A multimodal perspective on modality in the English language classroom

Howard, Michael John (2015) A multimodal perspective on modality in the English language classroom. Doctoral thesis, London Metropolitan University.

Abstract

This thesis is a study of an engage, study, activate (ESA) lesson of teaching modals of present deduction. The lesson has been taken from a published English language teaching course book and is typical of the way modal forms are presented to teach epistemic modality in many commercially produced English language teaching course books. I argue that for cognitive, social, linguistic and procedural reasons the linguistic forms and structures presented in the lesson are not straightforwardly transferred to the activate stage of the lesson.

Using insights from spoken language corpora I carry out a comparative analysis with the modal forms presented in the course book.
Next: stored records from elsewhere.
Computed values

formula; space group; system; method; remark; result; experiment
indium(II) sulfide; #194; -; r²SCAN+D3(BJ); -; electron effective mass 0.18 electron masses; InS (orthorhombic, Pnnm): electron mass 0.4 m_e
Ta2Ru4CoNi; #123; [001] axis strained uniaxially by -1%; CHGNet 0.3.0 (machine-learned potential); doubtful: it relaxed to a cell whose proportions differ from the given one's by over 8%; volume 14.2 Å³ per atom; -
MoIr2Co; #40; -; GGA-PBEsol; -; magnetic moment 0.00 μB per atom; -
La4PS7; #115; -; GAM; doubtful: it includes the strain energy of another functional's geometry; formation energy -1.30 eV per atom; -
NaMg5; #191; -; BLYP; -; bulk modulus 24 GPa; -
Sr2Pt; R-3m; -; GGA-PBEsol; -; computed band gap 0.00 eV; -
Ta2Ru3CrN6; C2/m; -; PET-OMat-S (machine-learned potential); -; "shear modulus (Hill average) 108.1 GPa; Young's modulus (Hill average) 283.7 GPa; Poisson's ratio (Hill average) 0.312; longitudinal speed of sound in a polycrystal 5.979 km/s; transverse speed of sound in a polycrystal 3.126 km/s; elastic Debye temperature 482.9 K"; -
NaSrTiNbO6; #216; -; BEEF-vdW; -; volume 12.5 Å³ per atom; -
gallium monosulfide; #166; +2% equibiaxial strain in (10-10); vdW-DF; -; computed band gap 1.79 eV; GaS (3-layer polytype, R-3m): band gap 2.55 eV (film, room-temperature photoluminescence)
Fe4CoPdMn2; I4/mmm; -; r²SCAN; -; "density of states within about 0.2 eV of the Fermi level 0.547 states/eV per atom; spin polarisation near the Fermi level -15.68 %; largest spin moment on one atom 3.032 μB"; -
LaCuGe; #187; -; PBEsol+SOC; -; "density of states within about 0.2 eV of the Fermi level 0.644 states/eV per atom; mean Fermi velocity 2.721 10⁵ m/s"; -
LiMgCoPb; #216; -; MACE-MPA-0 (machine-learned potential); -; bulk modulus 57 GPa; -
tellurium; #152; [0001] axis strained uniaxially by -1.2%; PBEsol+D3; doubtful: it relaxed to a cell whose proportions differ from the given one's by over 8%; volume 30.9 Å³ per atom; unstrained Te (P3121): volume 34.00 Å³/atom (diffraction)
rock-salt burnt lime; -; -; HSE; -; electron effective mass 0.55 electron masses; CaO (phase not stated): electron mass 0.5 m_e (700 K, Hall mobility)
Ti3MoAlCo; Amm2; -; PBEsol+DMFT; -; "largest lasting moment of a d shell in the paramagnet 0.589 μB; largest instantaneous moment of a d shell 1.708 μB; mass enhancement of the quasiparticles 1.468"; -
Mn6Te5S; #155; -; GGA-PBEsol; "not the ground state; without LO-TO splitting"; highest zone-center phonon 233 cm⁻¹; -
La5Ag4Al; #123; -; PET-OMAD-S (machine-learned potential); without LO-TO splitting; highest zone-center phonon 214 cm⁻¹; -
Ir5CoNi2; #139; -; SOGGA; -; magnetic moment 0.39 μB per atom; -
MgPb2SnTe4; #10; -; HSE; -; computed band gap 0.40 eV; -
AgAuSiSSe2; #4; -; PET-MAD-S 1.6+D3(BJ) (machine-learned potential); doubtful: it relaxed to a cell whose proportions differ from the given one's by over 8%; "shear modulus (Hill average) 14.08 GPa; Young's modulus (Hill average) 34.89 GPa; Poisson's ratio (Hill average) 0.239; longitudinal speed of sound in a polycrystal 2.611 km/s; transverse speed of sound in a polycrystal 1.529 km/s; elastic Debye temperature 174.9 K"; -
WMo3O8; #71; -; HSE; -; computed band gap 0.00 eV; -
SrCa7Ni4; #1; (100)-plane biaxial strain: +4.5%, cell clamped out of plane; r²SCAN; -; "mean distance to the nearest neighbour 2.714 Å; shortest distance from Ni to its first shell of neighbours 2.300 Å; longest distance from Ni to its first shell of neighbours 2.328 Å"; -
LiGaSnSe4; #40; -; r²SCANh; -; computed band gap 1.27 eV; -
RbInBiH; #156; -; DFT-LDA; -; computed smallest direct gap 0.166 eV; -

I then explore the notion of ‘context’ and drawing on systemic functional grammar discuss how modal forms function in discourse to realise interpersonal relations. Moving my research to the English language classroom I collect ethnographic classroom data and using social semiotic multimodality as an analytical framework I explore learner interaction to uncover the communicative resources learners use to express epistemic modality in a discussion activity from the same lesson.

My analysis reveals that the modal structures in the course book differ to some extent from spoken language corpora. It shows that the course book offers no instruction on the interpersonal dimension of modality and thus how speakers use signals of modality to position themselves interpersonally vis-à-vis their interlocutors. The data collected from the English language class reveals that during the lesson learners communicate modality through modes of communication such as eye gaze, gesture and posture in addition to spoken language. Again drawing from systemic functional grammar I explain how these modes have the potential to express interpersonal meaning and thus highlight that meaning is communicated through modal ensembles.

Based on these findings I propose a number of teaching strategies to raise awareness of the interpersonal function of modality in multimodal discourse, and for the use of language corpora to better inform teaching materials on selections of modality.